### TASKS TO PERFORM
• 1. Check these statements against the handgun article and answer yes or no for each, quoting the words that decide it: (a) The 10mm has greater muzzle energy than the 9mm and .45 ACP. (b) Colonel Jeff Cooper was looking to improve on the 9mm cartridge. (c) The Glock 20 is listed at $605.
• 2. According to the handgun article, what speed is the 10mm Auto capable of reaching?

Start of EXERCISE PASSAGE

Best 10mm Handguns [2019]

As firearms enthusiasts, there are two things that we like to do more than anything else: shoot guns and argue about guns. 

And when discussing the power and accuracy of handgun cartridges, the debate is usually centered around the 9mm vs the .45 ACP (vs the .40 S&W).  But there’s another gun that’s often left out of this debate – the 10mm.

Colt Delta Elite with Boxes of Black Talon 10mm Ammo
Colt Delta Elite with Boxes of Black Talon 10mm Ammo

And depending on who you ask, some shooters will tell you that the 10mm is one of the more powerful handgun calibers out there.  Benefits of this cartridge include deeper penetration and greater muzzle energy than the 9mm and .45 ACP, but that comes at a price. 

And if you’re just here for the best of list:

  1. Rock Island Armory Rock Ultra MS ($731)
  2. Sig Sauer P220 Hunter ($1,400)
  3. Colt Delta Elite ($1,100)
  4. Glock 20 ($605)
  5. Glock 40 ($770)

10mm Origin

The 10mm was designed in part by Colonel Jeff Cooper, a marine, firearms instructor, and 1911 lover who was looking to improve on the .45 ACP cartridge.  Col. Cooper was known for a number of incredible feats (which you can read about here), but one of his most notable contributions to the firearms world was his assistance with the 10mm Auto, a powerful caliber capable of reaching 1,200 feet per second and able to maintain accuracy beyond 50 yards.

End of EXERCISE PASSAGE
Start of AVAILABLE DATA

At the HSE06 ΔSCF on r²SCAN+rVV10 geometries level, a surface Al atom (bonded to F and 4 O, and to Cl of the adsorbate; 1.7 Å below the adsorbate-free surface's top heavy atom) beside intact adsorbed AlCl3 on amorphous Al2O3 surface at a coverage of 7.2 F atoms per nm² (adsorption density 0.90 nm⁻²) (remark: its lab check passed, but had no case like this; one small patch, and a learned potential made the glass; the surface is metastable, as it has a lower form; its calibration, in a metal, may not carry over; a bond of the surface opens) shows a binding energy E_b of the aluminum 2p3/2 level with respect to the vacuum level of the surface without adsorbates (calibrated to one measured line) of 81.81 eV.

End of AVAILABLE DATA

### RESPONSES BY TASK
• 1.
(a) Yes: "Benefits of this cartridge include deeper penetration and greater muzzle energy than the 9mm and .45 ACP".
(b) No: "looking to improve on the .45 ACP cartridge".
(c) Yes: "Glock 20 ($605)".

• 2. 1,200 feet per second.